In its early years West Midlands Travel inherited a vast urban network of routes, depots and staff that had been designed for a regulated system. It now had to survive in a competitive, deregulated market where any operator could run buses on registered routes. The late 1980s and early 1990s were marked by restructuring, route changes and intense competition, but West Midlands Travel remained the dominant bus operator across most of the conurbation.

In 1991 the company was taken out of public ownership through a management and employee buy-out, becoming a private limited company based in Birmingham. That phase was relatively short, because in 1995 it was bought by the National Express Group. Over the following years the buses were rebranded, first as Travel West Midlands and later as National Express West Midlands and National Express Coventry, but the West Midlands Travel company remained the core legal and operating successor to the old public bus network.

Today the legacy of West Midlands Travel lives on within National Express West Midlands, which runs one of the largest urban bus fleets in the UK. The future of the business is being shaped by two major changes. The first is the move to zero-emission buses, with large-scale investment in electric and hydrogen vehicles and the conversion of long-established depots to support charging and new maintenance systems. The second is the move by the West Midlands Combined Authority to bring buses back under public control through a franchising system, where routes, fares and standards are set by the public authority and operators are contracted to run them.
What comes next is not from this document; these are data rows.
Rough figures, taken from calculations and perturbed at random

Crystal; Space group; System; Method; Remark; Result
o-HfO₂; #29; Sr on the Hf site complexed with an O vacancy defect; approximate HSE; -; (-2/-4) defect level above the top of the valence band 5.34 eV
α-Al₂O₃; -; C on the O site complexed with Si on the Al site; approximate HSE; -; (+3/+2) defect level above the top of the valence band 2.26 eV
cubic Sc2O3; Ia-3; F on O's site next to interstitial H; approximate HSE; -; pair binding energy for neutral defects (energy cost of separating the pair) 3.32 eV
zinc-blende ZnSe; F-43m; vacancy of Zn next to a vacancy of Zn; approximate HSE; v_Zn–v_Zn can rearrange into a lower defect; pair binding energy for (Vac_Zn–Vac_Zn)⁻⁴ from Vac_Zn⁻² + Vac_Zn⁻² (energy cost of separating the pair) -1.94 eV
wurtzite GaN; #186; B on the Ga site complexed with Fe on the Ga site; approximate HSE; -; pair binding energy for (B_Ga–Fe_Ga)⁰ from B_Ga⁰ + Fe_Ga⁰ (energy cost of separating the pair) -0.06 eV
diamond cubic Si; #227; Se–vacancy pair; approximate HSE; the host may rearrange around v_Si(-2); pair binding energy for Fermi level at the conduction band minimum (energy cost of separating the pair) 2.33 eV
4H-SiC; -; C self-interstitial complexed with O at an interstitial site; approximate HSE; -; (0/-1) defect level above the top of the valence band 2.7 eV
2H-AlN; -; Ca on the Al site complexed with H at an interstitial site; approximate HSE; -; pair binding energy for neutral defects (energy cost of separating the pair) 4.46 eV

This means the next chapter for West Midlands Travel’s successor will look very different from the deregulated free-for-all of the 1980s and 1990s. Instead of competing on the road, operators will compete for franchise contracts, with performance, reliability, customer service and clean vehicles at the heart of their success. From a municipal bus network to a privatised operator and now toward a publicly planned, low-carbon future, West Midlands Travel sits at the centre of the modern story of buses in the region.